▸ **Task brief**:
Using the blog post about Ios, answer these short questions.
1. In what year did the visit with the walk past the brightly painted fishing boats take place?
2. Who runs the taverna at the little beach at Valmas?
3. What separates the hillside into individual plots of land on the walk to Valmas and back?

▸ **Exercise passage**:

◇ ◇ ◇ ◇ ◇ ◇ ◇

In my last blog I included Ios in my top five Greek islands and this might be surprising because the island has a reputation for night clubs, dancing, music and high spirits and we do none of these things.

It is true that Ios is more lively and noisy than my other favourite islands but this doesn’t really matter because the clubbers live in a parallel dimension where they sleep all day and don’t go out until after midnight by which time we are usually enjoying a final drink of the day on the balcony of the apartment.

On a visit in 2009 we walked as usual to our favourite beach about a kilometre and a half from the village and over and around a rocky headland.  The road out of the port runs past the business end of the harbour and there were some brightly painted fishing boats that had just landed their overnight catch and were negotiating sales with local people and restaurant owners in a babble of animated activity.  It looked like a good night’s work and the trading was brisk.

The fish looked interesting and on closer examination of the produce it soon becomes clear why we have to put up with stock shortages whilst the most of the rest of Europe have such an abundance of choice – we are just far too fussy about what we will eat and our preference for fish is restricted to two or three species that we have fished into crisis and near extinction whilst in Greece they will eat a much greater variety of sea food.

We like to buy our fish in little blue polystyrene trays without heads, tails or entrails and ready for the frying pan but here the trays were brimming with fish so fresh that it was still alive and flapping about and winking at the prospective purchasers who were examining it.  The colours were amazing, sparkling silver, gleaming green and radiant red and I looked forward to being reacquainted with one later on my dinner plate.

The little beach at Valmas is delightful where a shabby taverna with a shaded terrace overlooks the shore and the little bay and it is run by an old lady who probably should have retired years ago and who has a limited but interesting menu with the sort of prices that suit my budget.   Going to the beach and the taverna is part of the Ios routine and every day we do the same things as the day before, walk along the same path, go for a swim, then to the taverna and sit at the same table and stare out to sea.  Ios is where we choose to take a break from the hectic island hopping schedule and unwind for a few days.

The walk there and back to Valmas is interesting because of the derelict terraces and dry stone walls that separate the hillside into individual plots of land.  Ios is just one large inhospitable rock that has been baked into submission by the sun but as recently as only fifty years ago people here were scraping away at the thin soil and the stones to try and make a living or to feed the family by growing fruit and vegetables.

◇ ◇ ◇ ◇ ◇ ◇ ◇

▸ **Data listing**:
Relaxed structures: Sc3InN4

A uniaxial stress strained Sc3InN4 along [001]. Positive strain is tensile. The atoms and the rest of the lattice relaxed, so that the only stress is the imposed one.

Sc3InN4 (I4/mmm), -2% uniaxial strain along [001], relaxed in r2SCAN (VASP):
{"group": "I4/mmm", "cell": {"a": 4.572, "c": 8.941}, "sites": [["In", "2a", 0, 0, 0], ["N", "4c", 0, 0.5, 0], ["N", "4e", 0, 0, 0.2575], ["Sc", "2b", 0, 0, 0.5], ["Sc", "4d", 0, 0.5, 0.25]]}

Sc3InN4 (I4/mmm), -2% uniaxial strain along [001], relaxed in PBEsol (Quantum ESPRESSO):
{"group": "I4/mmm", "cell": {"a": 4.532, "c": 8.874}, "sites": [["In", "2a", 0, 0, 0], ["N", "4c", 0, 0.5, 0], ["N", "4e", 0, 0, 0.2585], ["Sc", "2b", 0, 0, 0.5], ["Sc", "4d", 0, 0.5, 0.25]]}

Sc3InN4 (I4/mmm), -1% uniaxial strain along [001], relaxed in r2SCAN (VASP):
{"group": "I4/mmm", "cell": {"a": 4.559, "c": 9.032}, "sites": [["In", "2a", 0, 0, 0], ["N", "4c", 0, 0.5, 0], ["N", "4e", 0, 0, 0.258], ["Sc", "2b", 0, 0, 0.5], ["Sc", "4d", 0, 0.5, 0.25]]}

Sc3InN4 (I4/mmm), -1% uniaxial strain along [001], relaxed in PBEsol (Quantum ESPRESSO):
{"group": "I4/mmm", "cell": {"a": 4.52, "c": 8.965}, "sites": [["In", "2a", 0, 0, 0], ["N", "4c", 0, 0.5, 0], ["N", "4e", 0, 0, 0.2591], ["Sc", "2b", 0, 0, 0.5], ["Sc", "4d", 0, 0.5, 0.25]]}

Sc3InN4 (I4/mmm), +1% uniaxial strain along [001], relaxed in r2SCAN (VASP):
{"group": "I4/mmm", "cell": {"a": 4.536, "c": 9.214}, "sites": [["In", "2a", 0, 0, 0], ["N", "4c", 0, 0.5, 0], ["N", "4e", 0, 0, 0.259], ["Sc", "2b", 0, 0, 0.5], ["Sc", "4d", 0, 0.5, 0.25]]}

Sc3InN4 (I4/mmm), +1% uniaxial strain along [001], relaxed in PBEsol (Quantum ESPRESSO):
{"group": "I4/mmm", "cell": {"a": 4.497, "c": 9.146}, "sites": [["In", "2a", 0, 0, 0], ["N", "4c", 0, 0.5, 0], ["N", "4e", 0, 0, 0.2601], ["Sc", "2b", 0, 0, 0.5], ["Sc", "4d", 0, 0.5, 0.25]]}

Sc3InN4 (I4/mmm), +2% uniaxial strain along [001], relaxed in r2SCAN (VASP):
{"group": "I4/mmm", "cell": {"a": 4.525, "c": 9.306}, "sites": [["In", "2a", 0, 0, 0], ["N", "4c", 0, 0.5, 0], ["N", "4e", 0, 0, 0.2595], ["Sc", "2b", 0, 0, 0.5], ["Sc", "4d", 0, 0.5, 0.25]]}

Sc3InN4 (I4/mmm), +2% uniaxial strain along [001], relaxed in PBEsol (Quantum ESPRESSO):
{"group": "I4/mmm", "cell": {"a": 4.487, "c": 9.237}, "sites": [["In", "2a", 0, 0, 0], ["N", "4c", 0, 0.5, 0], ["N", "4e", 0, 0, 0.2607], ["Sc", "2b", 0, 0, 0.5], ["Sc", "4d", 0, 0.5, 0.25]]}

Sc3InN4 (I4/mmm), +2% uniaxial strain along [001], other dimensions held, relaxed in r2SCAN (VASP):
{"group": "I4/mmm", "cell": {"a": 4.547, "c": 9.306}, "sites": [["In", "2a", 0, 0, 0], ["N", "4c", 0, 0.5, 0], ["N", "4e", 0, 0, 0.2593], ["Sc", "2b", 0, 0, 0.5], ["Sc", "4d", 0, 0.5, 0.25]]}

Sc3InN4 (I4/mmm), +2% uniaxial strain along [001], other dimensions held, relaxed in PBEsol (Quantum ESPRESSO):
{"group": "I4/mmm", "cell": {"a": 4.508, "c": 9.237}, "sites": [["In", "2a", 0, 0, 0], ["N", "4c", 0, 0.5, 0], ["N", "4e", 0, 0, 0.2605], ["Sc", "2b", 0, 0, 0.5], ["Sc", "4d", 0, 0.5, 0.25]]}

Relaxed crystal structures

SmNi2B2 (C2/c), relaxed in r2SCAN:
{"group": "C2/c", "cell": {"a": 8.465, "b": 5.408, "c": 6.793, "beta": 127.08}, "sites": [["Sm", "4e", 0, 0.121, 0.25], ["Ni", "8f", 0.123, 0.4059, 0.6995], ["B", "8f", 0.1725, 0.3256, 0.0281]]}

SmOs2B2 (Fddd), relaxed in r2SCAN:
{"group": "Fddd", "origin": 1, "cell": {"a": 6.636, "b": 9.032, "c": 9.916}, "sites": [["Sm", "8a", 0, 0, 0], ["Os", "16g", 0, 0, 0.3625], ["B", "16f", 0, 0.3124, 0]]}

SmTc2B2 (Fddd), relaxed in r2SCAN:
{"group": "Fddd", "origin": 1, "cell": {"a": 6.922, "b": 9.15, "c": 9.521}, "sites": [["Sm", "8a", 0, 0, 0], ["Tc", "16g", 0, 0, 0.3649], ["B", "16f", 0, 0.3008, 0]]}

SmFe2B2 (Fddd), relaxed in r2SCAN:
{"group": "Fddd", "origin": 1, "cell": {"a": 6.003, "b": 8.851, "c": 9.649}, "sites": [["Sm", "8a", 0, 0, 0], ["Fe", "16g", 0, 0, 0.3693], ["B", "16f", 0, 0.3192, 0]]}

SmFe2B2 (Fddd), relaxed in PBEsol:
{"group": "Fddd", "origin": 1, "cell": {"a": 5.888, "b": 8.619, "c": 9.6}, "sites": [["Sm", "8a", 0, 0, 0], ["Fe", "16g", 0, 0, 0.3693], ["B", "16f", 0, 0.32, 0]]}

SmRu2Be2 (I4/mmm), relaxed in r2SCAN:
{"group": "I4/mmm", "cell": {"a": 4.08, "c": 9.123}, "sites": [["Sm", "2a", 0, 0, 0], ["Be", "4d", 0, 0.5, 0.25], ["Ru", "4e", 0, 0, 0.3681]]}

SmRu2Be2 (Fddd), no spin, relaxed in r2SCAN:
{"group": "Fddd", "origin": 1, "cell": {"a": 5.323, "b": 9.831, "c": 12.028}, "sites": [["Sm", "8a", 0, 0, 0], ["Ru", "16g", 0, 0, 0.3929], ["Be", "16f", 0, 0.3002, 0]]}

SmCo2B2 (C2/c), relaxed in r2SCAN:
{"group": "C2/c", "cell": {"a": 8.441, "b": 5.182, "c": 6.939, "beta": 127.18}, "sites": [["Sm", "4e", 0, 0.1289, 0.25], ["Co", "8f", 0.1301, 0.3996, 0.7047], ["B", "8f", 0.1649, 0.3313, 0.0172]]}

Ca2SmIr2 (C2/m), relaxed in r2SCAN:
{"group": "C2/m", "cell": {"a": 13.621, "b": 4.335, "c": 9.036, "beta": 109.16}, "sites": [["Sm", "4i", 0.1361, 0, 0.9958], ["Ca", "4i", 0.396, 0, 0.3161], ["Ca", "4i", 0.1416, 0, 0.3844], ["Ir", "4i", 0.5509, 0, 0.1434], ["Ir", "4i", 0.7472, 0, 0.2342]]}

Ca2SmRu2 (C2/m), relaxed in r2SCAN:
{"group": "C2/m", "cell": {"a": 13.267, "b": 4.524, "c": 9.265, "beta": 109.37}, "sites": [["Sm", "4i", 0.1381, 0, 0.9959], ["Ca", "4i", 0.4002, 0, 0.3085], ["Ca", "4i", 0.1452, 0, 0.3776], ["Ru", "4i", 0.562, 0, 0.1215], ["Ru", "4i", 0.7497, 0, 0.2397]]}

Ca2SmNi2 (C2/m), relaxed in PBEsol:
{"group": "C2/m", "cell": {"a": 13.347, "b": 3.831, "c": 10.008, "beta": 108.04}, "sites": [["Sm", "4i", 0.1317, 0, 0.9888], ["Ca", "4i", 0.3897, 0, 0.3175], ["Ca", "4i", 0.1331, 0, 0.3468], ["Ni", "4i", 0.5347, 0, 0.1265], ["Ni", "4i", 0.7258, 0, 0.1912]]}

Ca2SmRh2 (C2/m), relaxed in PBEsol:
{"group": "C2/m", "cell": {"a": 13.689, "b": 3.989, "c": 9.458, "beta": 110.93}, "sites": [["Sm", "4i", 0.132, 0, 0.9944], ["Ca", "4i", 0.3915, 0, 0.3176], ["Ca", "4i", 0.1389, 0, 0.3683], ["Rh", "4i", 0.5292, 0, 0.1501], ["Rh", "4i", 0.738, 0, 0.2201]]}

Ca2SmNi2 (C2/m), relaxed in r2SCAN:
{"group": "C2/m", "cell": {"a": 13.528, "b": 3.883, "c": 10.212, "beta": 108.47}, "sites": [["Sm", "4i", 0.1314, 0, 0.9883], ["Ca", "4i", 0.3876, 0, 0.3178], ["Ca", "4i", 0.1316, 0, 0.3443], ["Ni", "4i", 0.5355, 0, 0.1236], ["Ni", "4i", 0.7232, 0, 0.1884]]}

◇ ◇ ◇ ◇ ◇ ◇ ◇

▸ **Reply to the exercise**:
1. The visit took place in 2009.
2. The taverna is run by an old lady.
3. Derelict terraces and dry stone walls separate the hillside into individual plots.